I think that that’s kind of a gray area of who’s in charge between her and Conrad because, no matter who holds the cash, he always is the authority because he is the knowledge base. He will always know more than her; he will always know which foot to put in front of the other. She is always going to be floundering, so she always needs to look to him. She will always be kind of reaching for his elbow. … Neither one of them fit into their world anywhere in a very neat way and I think that may be that oddballs tend to kind of find one another in the world, and I think that’s the case with the two of them — aside from just a pure indescribable attraction, which is what they have. And also he’s really hot.

And [Peter] has this power, and he is able to kind of negotiate things for her and potentially guide her through a situation that could be kind of tumultuous and really, really, really dangerous.

What did you think about Peter when he tells Nancy to turn on the TV?

Oh, I think the way [Martin Donovan] plays it is incredible. First of all, he’s a really good friend of mine and I wanted him for the part. I actually kind of stamped my feet about him getting the part. So I kind of brag about that now … because he’s so wonderful. I just thought the way he played that scene was amazing … He’s done something entirely crooked and yet for her benefit. It kind of leveled her. Whether or not that has anything to do with the actual man that’s debatable, but the act itself is, [well] he bought the right color roses, let’s just say that.

Is Kevin Nealon there to kind of add a broader comic tone to the show?

I don’t know. I think they cast him because he was really great for the part. … I have to say he’s one of the loveliest people I’ve ever met. He’s freakishly nice.

Elizabeth Perkins is often pretty horrible, particularly to her daughter, and yet there is still a certain appeal to her character. Is that sort of the contradiction part of why she’s there?

I think it’s because she’s such a wonderful actress that she’s able to bring that kind of dimension to the character. I think it would be really easy to play Celia as just Cruella DeVille. I think in some ways it would probably be more fun for an actress to play it that way but I think Perkins manages to bring another layer to it and make Celia more of a human being … and I think that’s why you care about her at all.

Why does Nancy stay friends with Celia?

I think Celia sees that there is something about Nancy that is not phony in the way that the other ladies are phony. Oddly, in a way Nancy is incredibly duplicitous and incredibly dishonest.

Can you tell us anything about how Nancy crosses paths with Snoop Dogg later in the season?

Potential customer.

Did you think this was a series that was going to go into a second season and have some Emmy recognition?

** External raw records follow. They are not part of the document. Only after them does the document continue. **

Ga -9.492 1.654 -1.22
Ga -15.186 8.167 -1.197
O -4.683 -0.006 -1.051
O -10.398 -3.269 -1.023
O -10.394 0.014 -1.026
O -10.381 3.313 -0.976
O -7.659 -1.631 -0.921
O -7.66 1.633 -0.922
O -13.388 1.651 -0.916
O -13.377 4.938 -0.858
O -9.478 -4.91 0.919
O -9.478 -1.629 0.923
O -3.774 -1.633 0.922
O -9.475 1.648 0.926
O -3.779 1.637 0.905
O -15.191 8.169 0.947
O -12.477 -3.277 1.026
O -6.743 -3.268 1.026
O -12.466 0.001 1.02
O -6.742 0.002 1.042
O -1.034 -0.007 1.023
O -12.452 3.261 1.038
O -6.767 3.28 1.035
O -15.197 4.918 0.956
O -9.544 5.021 1.106
O -12.291 6.548 1.116
Ga -7.645 -4.904 1.224
Ga -13.38 -1.636 1.207
Ga -7.645 -1.634 1.227
Ga -1.944 -1.637 1.222
Ga -13.371 1.639 1.221
Ga -7.646 1.632 1.241
Ga -13.336 4.925 1.162
Zn -10.497 -6.555 1.289
Zn -10.503 -3.271 1.28
Zn -4.78 -3.267 1.315
Zn -10.497 0.008 1.298
Zn -4.778 0.002 1.323
Zn -10.497 3.278 1.302
Zn -16.226 6.547 1.305
O -13.381 -1.619 3.134
O -13.361 4.912 3.121
O -10.522 6.544 3.129
O -13.365 8.187 3.125
O -7.654 -4.896 3.159
O -7.65 -1.641 3.164
O -1.943 -1.641 3.157
O -13.376 1.636 3.153
O -7.653 1.629 3.173
O -7.631 4.903 3.171
O -10.546 -3.271 3.258
O -4.826 -3.266 3.289
O -10.539 -0.003 3.275
O -4.814 0.013 3.3
O -10.537 3.25 3.279
O -16.26 3.266 3.276
O -4.828 3.268 3.292
O -16.273 6.554 3.281
In -9.57 -4.903 4.25
In -12.46 -3.274 4.213
In -12.436 0.002 4.25
In -15.279 4.913 4.244
In -9.565 4.903 4.229
In -12.423 6.546 4.205
In -6.714 -6.547 4.263
In -3.853 -4.904 4.284
In -6.715 -3.271 4.297
In -15.276 -1.656 4.325
In -9.568 -1.644 4.254
In -3.853 -1.629 4.29
In -6.708 0 4.29
In -15.286 1.632 4.284
In -9.569 1.626 4.296
In -3.842 1.651 4.325
In -12.429 3.275 4.259
In -6.704 3.266 4.301
O -5.756 -8.205 5.349
O -2.883 -6.55 5.267
O -8.607 -6.534 5.268
O -14.285 -3.274 5.278
O -8.623 -3.275 5.294
O -2.882 -3.27 5.283
O -14.3 0.003 5.289
O -8.608 -0.023 5.29
O -14.312 3.283 5.26
O -8.603 3.274 5.272
O -11.473 4.93 5.346
O -11.498 -4.883 5.368
O -5.774 -4.912 5.393
O -11.5 -1.662 5.369
O -5.774 -1.635 5.405
O -17.202 1.636 5.402
O -11.497 1.618 5.396
O -5.767 1.628 5.418
Zn -2.924 -6.547 7.237
Ga -11.521 -1.668 7.244
Zn -14.353 3.272 7.237
Zn -8.637 3.271 7.247
Zn -8.639 6.537 7.226
Ga -5.783 -4.912 7.324
Zn -8.666 -3.275 7.274
Ga -5.777 -1.635 7.337
Zn -14.362 -0.041 7.26
Zn -8.65 -0.014 7.267
Ga -17.199 1.631 7.331
Ga -11.488 1.625 7.325
Ga -11.486 4.911 7.289
Ga -5.747 1.644 7.351
O -6.684 -6.556 7.489
O -6.692 -3.273 7.512
O -18.108 -0.008 7.52
O -6.68 0.004 7.545
O -12.38 3.272 7.495
O -6.676 3.271 7.532
O -3.943 -8.187 7.613
O -3.944 -4.907 7.622
O -12.369 -0.039 7.568
O -15.362 1.631 7.621
O -9.657 1.631 7.624
O -9.662 4.908 7.614
O -9.72 -4.914 7.682
O -12.353 -3.274 7.717
O -15.358 -1.663 7.685
O -9.722 -1.64 7.685
O -5.77 -4.919 9.45
O -5.761 -1.648 9.473
O -11.477 1.635 9.466
O -8.74 -3.276 9.577
O -11.535 -1.749 9.649
O -14.441 0.016 9.585
O -8.761 -0.01 9.582
O -8.748 3.273 9.573
Ga -15.322 -1.648 9.707
Ga -3.935 -8.19 9.752
Ga -9.659 -4.902 9.79
Al -12.471 -3.273 9.795
Ga -9.66 -1.65 9.788
Zn -12.486 -0.004 9.845
Zn -6.772 0.002 9.846
Ga -9.645 1.638 9.78
Zn -6.78 -6.553 9.87
Zn -6.771 -3.283 9.876
O -9.619 -1.641 11.713
O -9.643 1.64 11.708
O -6.801 -3.289 11.845
O -12.526 0.015 11.82
In -8.69 -3.279 12.844
In -11.553 -1.635 12.774
In -8.695 0.004 12.828
O -10.616 -3.275 13.788
O -7.752 -4.911 13.961

A periodic cell (AlGa24In24LiO96Zn22), relaxed in r2SCAN:
168
Lattice="-9.5138 3.2959 -8.5977 -2.0024 -9.8877 8.5977 -7.7605 6.5918 8.5977" pbc="T T T"
O -11.474 4.923 -5.446
O -8.616 3.302 -5.316
In -10.516 0.005 -4.283
In -7.63 1.653 -4.315
In -10.521 3.293 -4.321
O -6.646 0.004 -3.315
O -12.398 3.292 -3.264
O -9.558 -1.644 -3.169
O -9.566 1.672 -3.163
Zn -12.458 0.012 -1.294
Zn -6.693 0.001 -1.333
Ga -3.814 1.64 -1.255
Zn -12.466 3.341 -1.285
Zn -6.714 3.304 -1.302
Ga -9.599 4.975 -1.305
Li -12.464 6.592 -1.346
Ga -9.56 -1.64 -1.229
Ga -9.56 1.667 -1.223
Ga -15.294 8.227 -1.201
O -4.722 -0.006 -1.052
O -10.478 -3.292 -1.024
O -10.473 0.014 -1.027
O -10.46 3.338 -0.976
O -7.71 -1.643 -0.924
O -7.711 1.644 -0.924
O -13.48 1.663 -0.919
O -13.468 4.976 -0.864
O -9.548 -4.946 0.923
O -9.547 -1.641 0.926
O -3.803 -1.645 0.924
O -3.809 1.649 0.908
O -9.545 1.66 0.929
O -15.302 8.227 0.949
O -12.559 -3.301 1.028
O -6.785 -3.292 1.027
O -12.548 0.001 1.021
O -6.784 0.001 1.043
O -1.036 -0.007 1.023
O -12.535 3.285 1.038
O -6.808 3.303 1.035
O -15.307 4.954 0.958
O -9.614 5.056 1.106
O -12.374 6.594 1.118
Ga -7.698 -4.939 1.227
Ga -13.473 -1.647 1.211
Ga -7.698 -1.645 1.23
Ga -1.956 -1.649 1.226
Ga -7.699 1.643 1.244
Ga -13.465 1.651 1.224
Ga -13.43 4.961 1.168
Zn -10.57 -6.601 1.294
Zn -10.576 -3.294 1.286
Zn -4.814 -3.29 1.32
Zn -10.571 0.008 1.303
Zn -4.81 0.002 1.328
Zn -10.57 3.301 1.306
Zn -16.34 6.593 1.31
O -13.476 -1.629 3.15
O -13.456 4.947 3.137
O -10.595 6.591 3.143
O -13.46 8.246 3.141
O -7.708 -4.931 3.175
O -7.705 -1.653 3.18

You know the very first movie I ever did in my life ran for two days and just tanked. I was so excited about it before it came out but it really taught me to not have any expectations whatsoever. … With this I didn’t have any, and if anything I thought people would probably be pretty offended by it. I didn’t think that it would necessarily be something that people would really dig. So I guess it’s kind of surprising.

Do you run into people who are offended by it?

I haven’t as yet; I’m sure I will though.

How about people who look at you funny in the grocery store or something?

Yes, but sometimes really terribly sweet-looking ladies come up to me and tell me how much they love it and they can relate to it. It’s pretty surprising.

What episode are you working on now?

We finished.

You’re all done, okay. So you do know how the season ends.

I do.

Can you talk a little bit about that?

I’m not allowed to because every time I start to somebody kind of sweeps in and says I’m not supposed to. But I think am allowed to say that it gets dark. … Things get dark all over.